I gave the 5-year-old a good long glare when she complained that the TV at our waterside mansion was a tad too small.
Oh, she was missing the big picture, all right.
Daddy hadn’t taken his wife and two daughters to some highway Sleep Cheap. He wouldn’t do that. As a travel writer for the past 20 years, Daddy’s been lucky enough to experience the world. He remembers telling his grandfather about balloon rides over Napa, moonlit sailing across the Caribbean and five-star dinners at Manhattan’s finest restaurants.
“Keep going like that, kid, and you’re going to wind up with champagne tastes,” gramps grumped.
The old man was right.
I revel in life’s finer things: sumptuous dining, posh travel and staying in homes known more for their names than their addresses. That’s exactly how we ended up here, at Far Away Point on Maryland’s Eastern Shore. I was writing a story about the splendid advantages of renting your own mansion and I’d brought along the family. It’s a tough job.
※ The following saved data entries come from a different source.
First-principles data

Rb2LiCoH6 [P-3m1, #164]
functional: r²SCAN
G: 12.4 GPa
modulus of elasticity: 30.7 GPa
Poisson's ratio (μ): 0.24
crystallographic density D_x: 2.90 g/cm^3
bulk modulus: 19.5 GPa
universal anisotropy: 2.5

NiVSe2 [P2_1/m, #11]
functional: HSE06
theoretical E_gap: 0.37 eV

Au2AlSn [P21/m]
functional: r²SCAN
remark: metallic, and in good metals electrons carry most of the heat
Pugh ratio (K/G): 4.56
compressional wave velocity: 3.29 km s⁻¹
shear-wave speed c_s: 1.35 km s⁻¹
Debye-averaged speed of sound: 1.53 km s⁻¹
Debye temp.: 170 K
minimum lattice contribution to the thermal conductivity: 0.46 W/(m·K)

YPd2F11 [I4/mcm, #140]
functional: r²SCAN
hole eff. mass (ab plane): 2.7 mₑ
effective mass of holes in the c direction: 20 mₑ

La8In [C2/m, #12]
functional: r²SCAN
indium electric field gradient (V_zz): -2.91 ×10²¹ V/m²
EFG asymmetry (In): 0.33
In quadrupolar coupling constant C_Q (absolute value): 54.4 MHz
highest nuclear quadrupole resonance frequency of indium: 8.98 MHz

TaPd2Se3 [P2_1/m, #11]
functional: r2SCAN+rVV10
imaginary dielectric function ε_2 (interband only) at 0.5 eV: 34
imaginary dielectric function ε_2 (interband only) at 0.75 eV: 16
imaginary dielectric function ε_2 (interband only) at 1 eV: 9.7
imaginary dielectric function ε_2 (interband only) at 1.25 eV: 7.0
imaginary dielectric function ε_2 (interband only) at 1.5 eV: 6.9
imaginary dielectric function ε_2 (interband only) at 2 eV: 11

EuTi(BO3)2 [R-3, #148]
functional: r²SCAN
mean atomic volume: 11.1 Å^3/atom

CaAgScTe3 [Cmcm, #63]
functional: r2SCAN + SOC
spin splitting of the valence band: 0.00 meV
VB spin-splitting coefficient α: 0.00 eV Å
magnitude of the conduction-band spin splitting: 0.00 meV
conduction-band spin-splitting constant α: 0.00 eV Å

Ca2MgSn8 [P4/mmm, #123]
functional: r²SCAN
L*: 91
a* value: 0.00
CIELAB b* (+ yellow, − blue): 1
CIELAB chroma C*: 1

ZnMnTi(PO4)3 [Cc]
functional: r2SCAN+U
single-crystal elastic constant C44: 54.9 GPa
single-crystal elastic constant C55: 33.6 GPa
single-crystal elastic constant C66: 18.2 GPa
single-crystal elastic constant C15: -14.3 GPa
single-crystal elastic constant C25: 13.1 GPa
single-crystal elastic constant C35: 32.7 GPa

Rb4SiTe4 [P4_2/nmc, #137]
functional: r2SCAN+rVV10
hole eff. mass (ab plane): 4.0 mₑ
effective mass of holes in the c direction: 18 mₑ

BaNi2Ga [P63/mmc]
functional: r²SCAN
real part of the dielectric constant at a wavelength of 633 nm: -1.3
ε″(633 nm): 12

BaFeSi3 [I4mm, #107]
functional: r²SCAN
average Bader charge of Ba: 1.17 e
average Bader charge of Fe: -0.10 e
average Bader charge of Si: -0.36 e

Ba4Nb3VO12 [Im-3m, #229]
functional: HSE06
theoretical energy gap for one spin direction: 1.48 eV

Y4Pt5Zn [C2/m]
functional: r²SCAN
single-crystal elastic constant C11: 146 GPa
single-crystal elastic constant C12: 106 GPa
single-crystal elastic constant C13: 85.8 GPa
single-crystal elastic constant C22: 177 GPa
single-crystal elastic constant C23: 116 GPa
single-crystal elastic constant C33: 169 GPa

Ba2InSn2 [C2/m]
functional: r²SCAN
bare plasma frequency ω_pl: 1.21 eV
√⟨v_F²⟩: 3.50 ×10⁵ m/s
ρλ: 126 ×10⁻¹⁶ Ω m²
minimum plasma energy ħω_p: 0.93 eV
maximum Drude plasma frequency: 1.53 eV
ρλ along the most favorable axis: 88.9 ×10⁻¹⁶ Ω m²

The picturesque Far Away Point could comfortably sleep dozens, has a seven-person guest house, a boathouse, a Steinway piano, a four-flight elevator, 100 acres with a half-mile of shoreline on the Miles River, a private beach, a historic graveyard full of nearly two dozen dead millionaires.
And, oh, yeah, that crappy little TV.
As I wandered about on a misty morning absorbing the beauty of it all, the heady taste of fresh mimosa on my lips, I thought about my grandfather. My champagne tastes were being slaked. I was being spoiled.
And loving every bit of it.
But, I wondered, do I want to spoil my daughters? Do you?
I mean what if I take them to another mansion next year and they complain, “Gee, Dad, the boathouse here’s a little cramped.”
I’m an an odd crossroads where I find myself eager to spoil myself, yet I worry that doing so might damage my daughters. It’s a moral conundrum with which we all must wrestle.
How do we splurge on our kids without spoiling them rotten?
So here’s what I decided on my solitary walk and I’m bound to do: I’m going to take every opportunity to show my loved ones the most spectacular adventures the world has to offer.
I can’t predict the future, but it won’t surprise me if, before the girls enter college they ride elephants with a view of the Taj Mahal, toast marshmallows on the side of an active volcano and see Earth from recreational space vehicles.
I will give them the greatest experiences the imagination can fathom. And I’ll be sure they appreciate every step along the way.
The aforementioned grandfather lived to be 98 years old. Raised in the Great Depression, he never had an opportunity for this kind of exotic fun, and he was wary of spending money on frivolity. As time ravaged him with its cruel indignities, he’d often lament how “growing old ain’t for sissies.”
Well, he was only half right.
Anymore, livin’ ain’t for sissies.
This world’s tough. Our children will learn, as we all do, it can be a mean old place. It’s our job to show them all the sparkle, to provide all the opportunities we can, to ensure they enjoy it, and to teach them to dance anytime they hear the music.
I vow that Far Away Point won’t be the last mansion in which my daughters relax. And I promise you this:
The next one will either have a bigger TV, too!